Newman-Tarwater emphasizes that the key to reducing violence and increasing public safety is interrupting the cycle early and diverting individuals to support services that address needs before they become crises.

“The question is how we can best support those that are unhoused or suffering from mental health issues or students who may be on a pathway to violence and need to be redirected,” Newman-Tarwater said. “It’s really about meeting people where they’re at and then helping them to move forward so that grievance doesn’t continue to build and that pathway to violence isn’t an option for them.”

She notes that since implementing this program at Chaffey College only one of the 55 incidents campus HEAT team members responded to has resulted in an arrest. Her officers focus on using the verbalization and deescalation skills they have learned in order to gain cooperation and reduce use of force.

From social worker to police officer
The collaborative attracts MSW students from diverse backgrounds, some with public safety experience and others who have never even heard of police social work. At least one alum of the collaborative was inspired to become a police officer after completing their MSW. Carlos Madrid, MSW/MPH ’15, had no prior military or law enforcement experience when he began his practicum placement with the Gardena Police Department. He had originally planned to specialize in policy or nonprofit services with his social work degree, but his internship in the juvenile diversion program convinced him that his path was to apply his social work training to making a difference in people’s lives through law enforcement. He enrolled in the police academy after receiving dual graduate degrees and is now an officer with the Santa Monica Police Department.

“I’m still a social worker first, I just happen to have a police uniform,” Madrid said. “When I’m looking at myself from the outside, I see a social worker with a master’s degree in the craft.”

Pablo Ayala, MSW ’19, took the opposite path. After 15 years as an officer with the USC Department of Public Safety (DPS), and military service prior to that, he pursued an MSW in order to deepen his skills in violence reduction and people-centered interventions to make a larger impact. Now a lieutenant with DPS, Ayala uses his social work skills every day and actively mentors the officers on his team to provide them with a full range of tools to deploy in a variety of public safety situations.

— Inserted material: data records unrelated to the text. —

{"compound": "(010) SrSb2 surface", "space_group": "P2_1/m", "system": "6.5 Å slab", "method": "PET-MAD-S 1.6 (machine-learned potential)", "surface energy [J/m2]": 0.64}
{"compound": "AlCuPt2", "space_group": "P4/mmm", "system": "Co_Cu center, substitution level 1/8", "method": "PBEsol+DMFT", "max. long-lived d moment (PM state) [μ_B]": 1.503, "largest instantaneous d-electron local moment [μ_B]": 1.806}
{"compound": "(10-10) AgW6 surface", "space_group": "R-3", "system": "10.3 Å slab", "method": "optB88-vdW", "work function Φ [eV]": 4.85}
{"compound": "Cs4CrTe4", "space_group": "I-42m", "system": "(110) surface, 21.2 Å film", "method": "DFT (r2SCAN)", "net magnetic moment μ [μB per atom]": 0.22}
{"compound": "RuMoTaTi", "space_group": "F-43m", "method": "HSEsol", "N(E) within ~0.4 eV of EF [states/eV per atom]": 0.585}
{"compound": "(11-20) AlInPSb surface", "space_group": "R3m", "system": "4.2 Å slab", "method": "DFT-LDA", "remark": "doubtful: it includes the strain energy of another functional's geometry", "surface energy [J/m2]": 0.44}
{"compound": "Ca2Cu3Ge", "space_group": "P63/mmc", "system": "Ga substituting for Ge, 1 in 6", "method": "DFT (PBEsol)", "N(E) within ~0.4 eV of EF [states/eV per atom]": 0.397}
{"compound": "CaCo6Sb4", "space_group": "P-6m2", "system": "Ge substituting for Sb (9-fold site), 1 in 12", "method": "DFT (PBEsol)", "N(E) within ~0.4 eV of EF [states/eV per atom]": 0.827, "spin polarization near the Fermi level [%]": -5.10}
{"compound": "Ta2Hf3C5", "space_group": "C2/m", "system": "V_Hf^0 center (site 1 of 2), 30 atoms per supercell, pure elements as reference", "method": "hybrid DFT (HSE06)", "remark": "doubtful: it includes the strain energy of another functional's geometry", "formation energy [eV]": 6.87}
{"compound": "TaZr2Ge6", "space_group": "C222", "method": "DFT (PBEsol)", "remark": "without LO-TO splitting", "ω_max(Γ) [cm-1]": 258}
{"compound": "Pd2Si (palladium silicide)", "space_group": "Fm-3m", "system": "(111)-oriented surface, 13.1 Å slab", "method": "HISS", "remark": "doubtful: it includes the strain energy of another functional's geometry", "surface energy [J/m2]": 0.82}
{"compound": "(111) L12-ordered Pt3Cr surface", "system": "4.5 Å slab", "method": "hybrid DFT (HSE06)", "computed band-gap energy [eV]": 0.00}
{"compound": "CrIr2Rh", "space_group": "Amm2", "system": "neutral Cr vacancy (site 1 of 2), 32-atom cell", "method": "r2SCAN+rVV10", "N(E) within ~0.4 eV of EF [states/eV per atom]": 0.913, "spin polarization near the Fermi level [%]": 29.94, "net spin magnetisation per cell [μ_B]": 8.067, "maximum local spin moment [μ_B]": 2.441}
{"compound": "(101) In4ZnPd surface", "space_group": "P4/mmm", "system": "3.7 Å slab", "method": "r2SCAN+SOC", "remark": "doubtful", "work function Φ [eV]": 4.13}
{"compound": "(101) AlAu8 surface", "space_group": "I4/mmm", "system": "7.2 Å slab", "method": "HSEsol", "remark": "doubtful: it includes the strain energy of another functional's geometry", "surface energy [J/m2]": 1.21}
{"compound": "Ba3SiGe2O9", "space_group": "R-3m", "method": "DFT-LDA", "average electron effective mass [m₀]": 0.33}
{"compound": "TaSnSe2", "space_group": "P-6m2", "system": "(11-20) surface, 5.1 Å film", "method": "DFT (PBEsol)", "work function Φ [eV]": 4.64}
{"compound": "HfY4N5", "space_group": "I4/m", "system": "P_N center (next to 2 Hf and 4 Y), substitution level 1/15", "method": "DFT (r2SCAN)", "N(E) within ~0.4 eV of EF [states/eV per atom]": 0.141}
{"compound": "Ni6Au4PdMn", "space_group": "Pmm2", "method": "DFT (PBEsol)", "remark": "doubtful", "net magnetic moment μ [μB per atom]": 0.53}
{"compound": "Ti8C3N2", "space_group": "C2/m", "method": "DFT (PBEsol)", "remark": "without LO-TO splitting", "ω_max(Γ) [cm-1]": 711}
{"compound": "ordered Ta0.75Nb0.25W", "space_group": "Pmmm", "method": "HSE03", "N(E) within ~0.4 eV of EF [states/eV per atom]": 0.684}
{"compound": "TaRb2SCl5", "space_group": "I4mm", "system": "Sb_S center, substitution level 1/4", "method": "DFT (PBEsol)", "substitutional energy [eV]": 3.71}
{"compound": "Mg2BeTe2Se", "space_group": "Cm", "method": "DFT (PBEsol)", "direction-averaged hole mass mh (harmonic mean) [m₀]": 0.447}
{"compound": "WZrBaN4", "space_group": "P2_1/m", "system": "V_N^0 center (site 2 of 3), 28 atoms per supercell, pure elements as reference", "method": "DFT (PBEsol)", "formation energy [eV]": 3.36}
{"compound": "rutile-type zirconia", "space_group": "P4_2/mnm", "method": "DFT (PBEsol)", "direction-averaged hole mass mh (harmonic mean) [m₀]": 1.943}
{"compound": "NbSi7C8", "space_group": "P-4m2", "system": "Ge_Si center (site 3 of 3), substitution level 1/14", "method": "r2SCAN+SOC", "N(E) within ~0.4 eV of EF [states/eV per atom]": 0.262}
{"compound": "Hf6CuAs2", "space_group": "P-62m", "system": "(10-10) surface, 19.0 Å film", "method": "DFT (r2SCAN)", "average distance from each atom to its closest neighbor [Å]": 2.714, "geometric slab thickness excluding atomic radii [Å]": 17.46, "separation of the closest pair of atoms [Å]": 2.582}
{"compound": "Sb2Se2Te", "space_group": "R-3m", "system": "antimony-site lutetium, 1 in 14", "method": "rVV10", "substitutional energy [eV]": -3.22}
{"compound": "(11-20) YH2Cl surface", "space_group": "P6/mmm", "system": "7.6 Å slab", "method": "DFT (PBEsol)", "computed Eg (direct) [eV]": 1.614}
{"compound": "(111) MnRb2I6 surface", "space_group": "Fm-3m", "system": "6.4 Å slab", "method": "DFT (r2SCAN)", "average distance from each atom to its closest neighbor [Å]": 2.952, "geometric slab thickness excluding atomic radii [Å]": 3.175, "separation of the closest pair of atoms [Å]": 2.721}
{"compound": "InAsO4", "space_group": "Cmcm", "system": "neutral In vacancy, 36-atom cell", "method": "PBEsol+D3", "net spin magnetisation per cell [μ_B]": 3, "maximum local spin moment [μ_B]": 0.654}
{"compound": "W3V2C2N3", "space_group": "P3m1", "method": "DFT (PBEsol)", "N(E) within ~0.4 eV of EF [states/eV per atom]": 0.257}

Alamo and Ornelas see tremendous potential to expand the collaborative, continue to positively influence law enforcement culture, and support other schools of social work across the country to develop similar initiatives in their communities. They are currently exploring offers to extend their consulting, training, practicum placements and workforce development into additional areas of the criminal justice and public safety sphere, including integration of social work training and competencies into police academy curriculum and city and state prosecutors’ offices.

“First and foremost, it starts with the leadership,” Ornelas said. “Helping law enforcement leaders to develop a culture of care, and take care of their people in a way that supports their mental-emotional needs so they are in a better place to support the community. When officers see leadership that really believes and respects this approach to policing and partnering with social work, it goes a long way.”